Thursday, 7 September 2017

Hurricane Irma Update: Catogory 5 storm is Heading for the Turk and Caicos Islands after laying waste to St Martin and Barbuda

Suomi NPP's Day Night Band imagery and the waning gibbous moon highlighted the convection around Irma's eye and tropospheric gravity waves were present around the well-defined eyewall.
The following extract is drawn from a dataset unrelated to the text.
First-principles data

r2SCAN meta-GGA predicts that monoclinic Eu2SiSe4 in P2_1 (remark: the magnetic order is undecided) has a maximum magnetic moment on an individual atom of 6.91 μB, a saturation magnetisation μ_0M_s of 0.85 T and a FM stabilisation energy against the most favourable competing order of 1 meV per magnetic atom. r2SCAN+rVV10 predicts that ScCrN2 in R-3m has a density ρ of 5.24 g/cc, an E_compound − E_competing phases of -23 meV per atom and a cohesive energy of the solid of 6.01 eV/atom. r2SCAN+rVV10 gives antifluorite potassium hexachloroplatinate(IV) a density ρ of 3.58 g/cc, an E_compound − E_competing phases of -145 meV per atom and a cohesive energy of the solid of 3.28 eV/atom. Measurements on it find a density of 3.5 g/cm³ (cubic, 298 K). r2SCAN meta-GGA gives InBr2 in I41/a a density ρ of 4.23 g/cc, an E_compound − E_competing phases of 24 meV per atom and a cohesive energy of the solid of 2.61 eV/atom. In the lab, InBr2 (orthorhombic, Pnna) shows a density of 4.22 g/cm³ (298 K). r2SCAN+rVV10 predicts that orthorhombic Bi3O3(OH)S in Cmc2_1 has a net magnetic moment μ of 0.00 μ_B/atom. r2SCAN meta-GGA predicts that EuCO3 in R3m has a heat of formation of -2.36 eV/atom. r2SCAN+U+rVV10 gives Sr2CrWO6 double perovskite in I4/m a maximum magnetic moment on an individual atom of 2.97 μB, a saturation magnetisation μ_0M_s of 0.00 T and a FM stabilisation energy against the most favourable competing order of -18 meV per magnetic atom. r2SCAN meta-GGA predicts that hexagonal CaMgAl4 in P6_3mc has a G of 25 GPa and a Young's modulus of elasticity of 66 GPa. DFT (PBE) gives the (001) facet of tetragonal La2Sb in I4/mmm an E_vac − E_F of 2.41 eV. r2SCAN+rVV10 gives orthorhombic Cs2CuNbSe4 in Fddd a mean atomic volume of 32.8 Å^3/atom. When it is measured, the volume is 33.39 Å³/atom (293 K, diffraction). r2SCAN meta-GGA predicts that trigonal NiZr4S8 in P3m1 has a mean atomic volume of 20.8 Å^3/atom. HSE06 hybrid DFT predicts that trigonal Ti(TeO3)2 in P3 has a computed band gap of 4.24 eV. an optimally tuned hybrid (PBE-based, with a spin-orbit correction) predicts that cubic Cs2ScInBr6 in Fm-3m has a min. direct gap minus E_g (optimally tuned hybrid DFT) of 0.00 eV. r2SCAN meta-GGA predicts that NaRuO2 in C2/m has a density ρ of 6.02 g/cc, an E_compound − E_competing phases of 62 meV per atom, a cohesive energy of the solid of 4.57 eV/atom and a total density of states (TDOS) at E_F of 0.11 per eV per atom. HSE06 hybrid DFT predicts that Mg3SeO6 in R3 has a computed minimum vertical gap between the valence and conduction bands of 4.76 eV. DFT (PBE) gives orthorhombic Rb2Mn7S8 in C222 a heat of formation of -0.79 eV/atom. HSE06 hybrid DFT gives NaAlSiO4 in I-4 a computed minimum vertical gap between the valence and conduction bands of 6.78 eV. PBEsol, harmonic predicts that Ba2TiPoO6 in R-3 has a PBEsol frequency of the lowest zone-center optical mode (imaginary given as negative) of -22 1/cm, a PBEsol maximum zone-center phonon frequency without the nonanalytic term of 724 1/cm, a minimum phonon wavenumber over wave vectors that double the unit cell (DFT-PBEsol, negative when imaginary) of 16 1/cm, a most negative phonon frequency (PBEsol, 0 if no imaginary modes) of -22 1/cm and an ω_max (PBEsol phonons) of 724 1/cm. r2SCANh gives monoclinic La5Lu3Hf8O28 in Pm a computed band gap of 5.48 eV. r2SCAN meta-GGA predicts that tetragonal beryllium carbonate (BeCO3) in I4_1/acd has a heat of formation of -2.05 eV/atom. In the lab, BeCO3 (phase not stated) shows a formation enthalpy of -234.6 kcal/mol, or -2.035 eV/atom (298 K). r2SCAN, on the structure from r2SCAN+rVV10, of the electrons alone gives monoclinic CsAg2PS4 in C2 a refractive index n (r2SCAN) of 2.238 and a birefringence calculated with r²SCAN of 0.266. a learned potential, on a structure that the potential relaxed and DFT didn't predicts that CsHgCoF6 in P42/mmc has a mean atomic volume of the structure optimised with a machine-learned potential and not with DFT of 17.02 Å^3/atom, a MLIP formation energy (MLIP-relaxed structure, no DFT relaxation) of -2.085 eV/atom and a ML-potential decomposition energy (negative if stable, structure relaxed by the potential and not by DFT) of 88 meV per atom. r2SCAN+rVV10 with independent particles and HSE06's gap, at long wavelengths gives K2Si5S11 in P1 (gap: HSE06, wavelength: 589, thickness: 500) a zero-frequency IPA refractive index n(0) of 2.20 and a Δn(ω→0) in the IPA of 0.038. r2SCAN+rVV10 gives chalcopyrite lithium indium selenide in I-42d a heat of formation of -1.03 eV/atom. r2SCAN meta-GGA gives orthorhombic Rb2PdSb2 in Cmcm a density ρ of 4.78 g/cc, an E_compound − E_competing phases of -44 meV per atom and a cohesive energy of the solid of 2.73 eV/atom. r2SCAN meta-GGA predicts that tetragonal MgMn3CoNi3 in P4mm has a density ρ of 7.04 g/cc, a cohesive energy of the solid of 3.98 eV/atom and a total density of states (TDOS) at E_F of 0.22 per eV per atom. HSE06 hybrid DFT gives monoclinic BaAg2PbS3 in P2/m a computed minimum vertical gap between the valence and conduction bands of 1.83 eV, a density ρ of 6.20 g/cc and an E_compound − E_competing phases of 35 meV per atom. r2SCAN meta-GGA predicts that orthorhombic Rh4Pb5 in Fmmm has a density ρ of 12.60 g/cc, an E_compound − E_competing phases of 2 meV per atom, a cohesive energy of the solid of 4.12 eV/atom and a total density of states (TDOS) at E_F of 0.38 per eV per atom. r2SCAN+U predicts that triclinic Fe3SbO4(AsO4)2 in P1 has a density ρ of 4.81 g/cc and an E_compound − E_competing phases of 83 meV per atom. r2SCANh predicts that double perovskite LiBa2ReO6 in Fm-3m has a computed minimum vertical gap between the valence and conduction bands of 3.16 eV, a computed band-gap energy (incl. SOC) of 3.08 eV, a density ρ of 7.03 g/cc and an E_compound − E_competing phases of -89 meV per atom. PBE+U gives tetragonal manganese metavanadate (MnV2O6) in I4/mmm a net magnetic moment μ of 0.00 μ_B/atom. HSE06 hybrid DFT predicts that monoclinic nickel diphosphide in C2/c has a computed minimum vertical gap between the valence and conduction bands of 1.50 eV. In the lab, NiP2 (C2/c) shows a band gap of 0.5 eV (monoclinic, polycrystal, thermal gap extrapolated to 0 K, resistivity vs temperature).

Credits: NOAA/NASA/UWM-CIMSS, William Straka III

Hurricane Irma - a Category 5 hurricane with winds as strong as 190mph -- continued roaring toward Florida early Thursday, carving a path of death and destruction through tiny Caribbean islands and threatening the larger and more populous islands of Hispaniola and Cuba.
Officials said Thursday three people died in Puerto Rico and one person died in Anguilla, raising Irma's death toll to at least 10 in the Caribbean.
Three people died when Irma hit the island of Puerto Rico, including a 79-year-old woman, the territory's governor said, according to Reuters.
The elderly woman, who the government described as bedridden, died after a fall while being transported to a shelter.
The other fatalities were a woman in Camuy, who was electrocuted in her home and a man who died of injuries suffered in a traffic accident in Canovanas during the storm, according to a statement from Governor Ricard Rossello obtained by the news agency.
Damage to the Dutch side of the Caribbean island of Saint-Martin was said to be "enormous," with roofs torn off buildings.
At least eight deaths were reported on the French side of the island.
At least one other death was reported on the island of Barbuda, where the prime minister described a "horrendous situation" of "total carnage."
In Puerto Rico, about 900,000 people were said to be without electricity.
Hurricane Irma has killed at least 10 people and injured dozens of others in the Caribbean as the dangerous Category 5 storm roared over the region.
French Interior Minister Gerard Collomb told Franc Info that eight people died and another 23 were injured in the French Caribbean island territories of St. Martin and St. Barthelemy, which felt the full force of the storm early Wednesday.
That number is expected to rise.
Authorities say at least one person has died in the northeast Caribbean island of Anguilla, said the Caribbean Disaster Management Agency early Thursday.
The agency also said 90 per cent of roads in Anguilla are impassible.
On Wednesday, a two-year-old child was killed as a family tried to escape their home during the chaos.
Officials on a number of islands have reported widespread, and in some cases near total, destruction of homes and other infrastructure.
Daniel Gibb, a local official on St. Martin, told Radio Caribbean International that "95 per cent of the island is destroyed."
"I have sick people to evacuate, I have a population to evacuate because I don't know where I can shelter them," he said.
Photos and video circulating on social media from St. Martin showed major damage to the airport in Philipsburg and the coastal village of Marigot heavily flooded.
France sent emergency food and water there and to the French island of St. Bart's, where Irma ripped off roofs and knocked out electricity.
The southern half of the island - which is Dutch territory, known as St. Maarten - also suffered "enormous damage," according to the Dutch Royal Navy.
The navy tweeted images gathered by helicopter of damaged houses, hotels and boats.
The airport was unreachable, it said. By 8 a.m. Thursday, the centre of the storm was about 180 kilometres north of Punta Cana, Dominican Republic, moving west-northwest at 28 km/h and packing winds of 285 km/h.
Irma blacked out much of Puerto Rico, raking the U.S. territory with heavy wind and rain while staying just out to sea, and it headed early Thursday toward the Dominican Republic and Haiti.
To the east, authorities struggled to get aid to small Caribbean islands devastated by the storm's record 298 km/h winds earlier Wednesday, while people in Florida rushed to get ready for a possible direct hit on the Miami area.
Communications were difficult with areas hit by Irma, and information on damage trickled out.